Hollywood screen comedian

After a long career on stage and aged in her late thirties, Mack Sennett signed her with great fanfare in June 1927, describing her as an "internationally famous musical comedy and vaudeville star." She was cast in several "Sennett Girl Comedies," two-reel productions designed to show off the beauty of Sennett's latest actresses. Other actresses featured in the girl comedy shorts were Carole Lombard, Anita Barnes, and Kathryn Stanley. Her first title was The Girl from Everywhere, with Pollard receiving title billing. Some of these films included short, two-strip technicolor sequences. In these first movies for Sennett, Pollard demonstrated her talents as a comedian and dancer. Lombard and Pollard became close friends during the time they were working for Sennett. Lombard reportedly said "Daphne Pollard and I were just in hysterics the whole time. We used to pull the worst gags on...some of the boys."
Pollard went on to work for Vitaphone, RKO Pictures and Universal Pictures.
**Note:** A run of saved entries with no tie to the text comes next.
| Formula | Space group | System | Theory | Result |
|---|---|---|---|---|
| HfZrMo2 | #225 | at the lattice parameters of HfTaMo2 | r²SCAN | mean distance to the nearest neighbour 2.822 Å; mean distance from the Zr site to its 8 nearest neighbours 2.822 Å |
| Sr2CaSnTe2Se2 | #10 | +2.4% [001]/[010] shear strain | r²SCAN | mean distance to the nearest neighbour 3.140 Å; shortest distance from Sn to its first shell of neighbours 3.135 Å; longest distance from Sn to its first shell of neighbours 3.184 Å |
| MgVAsO2F8 | #8 | at the lattice parameters of MgNbVO2F8 | r2SCAN+D3(BJ) | mean distance to the nearest neighbour 1.747 Å |
| LaYSn2 | #123 | at the lattice parameters of LaYAl2 | r²SCAN | mean distance to the nearest neighbour 3.167 Å; mean distance from the Sn site to its 13 nearest neighbours 3.380 Å |
| La2Sc3In2N7 | #160 | at the lattice parameters of Y2Sc3In2N7 | r²SCAN | mean distance to the nearest neighbour 2.298 Å; mean distance from the La site to its 6 nearest neighbours 2.472 Å |
| InSn2 | #58 | at the lattice parameters of AuSn2 | GGA-PBEsol | mean distance to the nearest neighbour 2.714 Å; mean distance from the In site to its 6 nearest neighbours 2.760 Å |
| LiTaIrGa | F-43m | on the lattice of LiTaIrAl | r²SCAN | mean distance to the nearest neighbour 2.654 Å; mean distance from the Ga site to its 8 nearest neighbours 2.654 Å |
| LiCuGa2Se4 | #82 | uniaxial [110] strain of +1.5%, laterally clamped | r²SCAN | mean distance to the nearest neighbour 2.439 Å; shortest distance from Ga to its first shell of neighbours 2.424 Å; longest distance from Ga to its first shell of neighbours 2.441 Å |
| Ta4Au | #87 | biaxially strained by +2% in the (110) plane, cell otherwise fixed | r²SCAN | mean distance to the nearest neighbour 2.859 Å; shortest distance from Au to its first shell of neighbours 2.924 Å; longest distance from Au to its first shell of neighbours 3.561 Å |
| Al2B3N5 | #160 | biaxially strained by -2.25% in the (0001) plane, cell otherwise fixed | r²SCAN | mean distance to the nearest neighbour 1.607 Å; shortest distance from B to its first shell of neighbours 1.514 Å; longest distance from B to its first shell of neighbours 1.661 Å |
| tetragonal rutile tin(IV) oxide | - | +3% [100]/[001] shear strain | r²SCAN | mean distance to the nearest neighbour 2.058 Å; shortest distance from Sn to its first shell of neighbours 2.058 Å; longest distance from Sn to its first shell of neighbours 2.082 Å |
| ScGaN2 | #160 | at the lattice parameters of ScAlN2 | r²SCAN | mean distance to the nearest neighbour 1.973 Å; mean distance from the Ga site to its 4 nearest neighbours 1.963 Å |
| Ga3AlN3Sb | #8 | biaxially strained by +2.4% in the (001) plane, cell otherwise fixed | r²SCAN | mean distance to the nearest neighbour 2.057 Å; shortest distance from Sb to its first shell of neighbours 2.488 Å; longest distance from Sb to its first shell of neighbours 2.526 Å |
| PNO | Cc | +3% biaxial strain in the (001) plane, other dimensions held | r²SCAN | mean distance to the nearest neighbour 1.570 Å; shortest distance from N to its first shell of neighbours 1.554 Å; longest distance from N to its first shell of neighbours 1.556 Å |
| yttrium oxytelluride (Y2O2Te) | #139 | at the lattice parameters of La2O2Te | r²SCAN | mean distance to the nearest neighbour 2.585 Å; mean distance from the Y site to its 4 nearest neighbours 2.309 Å |
| K2Li2TiSe4 | #21 | +1.5% [100]/[001] shear strain | r²SCAN | mean distance to the nearest neighbour 2.668 Å; shortest distance from K to its first shell of neighbours 3.491 Å; longest distance from K to its first shell of neighbours 3.981 Å |
| BaCu2In | R-3m | on the lattice of BaPt2In | r²SCAN | mean distance to the nearest neighbour 2.805 Å; mean distance from the Cu site to its 10 nearest neighbours 3.039 Å |
| hafnium monosulfide (HfS) | #194 | at the lattice parameters of TiS | r²SCAN | mean distance to the nearest neighbour 2.476 Å; mean distance from the Hf site to its 6 nearest neighbours 2.476 Å |
| MgCd3S3Te | #31 | at the lattice parameters of MgHg3S3Te | HSE | mean distance to the nearest neighbour 2.546 Å; mean distance from the Cd site to its 4 nearest neighbours 2.633 Å |
| ScZnAlO4 | #74 | at the lattice parameters of ScZnGaO4 | r²SCAN | mean distance to the nearest neighbour 1.979 Å; mean distance from the Al site to its 6 nearest neighbours 1.970 Å |
| Sc3S2 | R-3m | +4.5% shear strain between [11-20] and [0001] | r²SCAN | mean distance to the nearest neighbour 2.552 Å; shortest distance from S to its first shell of neighbours 2.552 Å; longest distance from S to its first shell of neighbours 2.631 Å |
| InGa3P3As | #38 | uniaxial [001] strain of +1%, laterally clamped | HSE | mean distance to the nearest neighbour 2.405 Å; shortest distance from As to its first shell of neighbours 2.478 Å; longest distance from As to its first shell of neighbours 2.494 Å |
| Sn3PbSi2 | #44 | at the lattice parameters of Sn3GeSi2 | r²SCAN | mean distance to the nearest neighbour 2.588 Å; mean distance from the Pb site to its 4 nearest neighbours 2.676 Å |
| Sc2InAlN4 | #10 | uniaxial [100] strain of +3.6%, laterally clamped | r²SCAN | mean distance to the nearest neighbour 2.220 Å; shortest distance from In to its first shell of neighbours 2.273 Å; longest distance from In to its first shell of neighbours 2.308 Å |
| Be3Hg2ZnSe6 | #156 | at the lattice parameters of Be3Hg2ZnS6 | r²SCAN | mean distance to the nearest neighbour 2.227 Å; mean distance from the Se site to its first shell of neighbours 2.288 Å |
| Au5Sn | R32 | +1.5% uniaxial strain along [0001], other dimensions held | r²SCAN | mean distance to the nearest neighbour 2.939 Å; shortest distance from Sn to its first shell of neighbours 2.962 Å; longest distance from Sn to its first shell of neighbours 3.000 Å |
| InGa3P3Sb | #156 | biaxially strained by +1.6% in the (11-20) plane, cell otherwise fixed | r²SCAN | mean distance to the nearest neighbour 2.453 Å; shortest distance from Ga to its first shell of neighbours 2.375 Å; longest distance from Ga to its first shell of neighbours 2.698 Å |
| Zr3Sc3Ru2Pd4 | #139 | biaxially strained by +1.6% in the (110) plane, cell otherwise fixed | r²SCAN | mean distance to the nearest neighbour 2.858 Å; shortest distance from Sc to its first shell of neighbours 2.843 Å; longest distance from Sc to its first shell of neighbours 3.463 Å |
| Ba3Lu4O9 | #146 | +2.25% [1-100]/[0001] shear strain | r²SCAN | mean distance to the nearest neighbour 2.264 Å; shortest distance from O to its first shell of neighbours 2.151 Å; longest distance from O to its first shell of neighbours 2.377 Å |
| SnSi7 | P3m1 | -2.4% uniaxial strain along [1-100], other dimensions held | r²SCAN | mean distance to the nearest neighbour 2.368 Å; shortest distance from Si to its first shell of neighbours 2.339 Å; longest distance from Si to its first shell of neighbours 2.583 Å |
| Sr2Ca2Bi2S | #139 | uniaxial [001] strain of -4.5%, laterally clamped | HSE | mean distance to the nearest neighbour 2.878 Å; shortest distance from Bi to its first shell of neighbours 3.240 Å; longest distance from Bi to its first shell of neighbours 3.771 Å |
| rock-salt tin(II) selenide | - | uniaxial [111] strain of -4.5%, laterally clamped | GGA-PBEsol | mean distance to the nearest neighbour 2.926 Å; shortest distance from Se to its first shell of neighbours 2.926 Å; longest distance from Se to its first shell of neighbours 2.926 Å |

She memorably appeared in several Laurel and Hardy films of the mid-1930s, as a shrewish wife of Oliver Hardy in Thicker than Water and Our Relations and also as a maid in Bonnie Scotland, achieving almost 60 screen credits in the seven years between 1928 and 1935. She continued to appear in occasional supporting roles into the early 1940s, again appearing briefly with Laurel and Hardy in The Dancing Masters. Her final role was as Mrs McGinnis in Kid Dynamite.

Personal life

In July 1911 she married Ellington Strother Bunch, a journalist.
Pollard's parents and five of her siblings joined her in the US after 1911, settling in Seattle. An older sister, Hilda, who had married, stayed in Melbourne.
In early 1928, together with other former Pollard Lilliputan Opera Company members, she attended the Hollywood funeral of comedian Ted McNamara following his sudden death from pneumonia.
Daphne Pollard died in Los Angeles in 1978.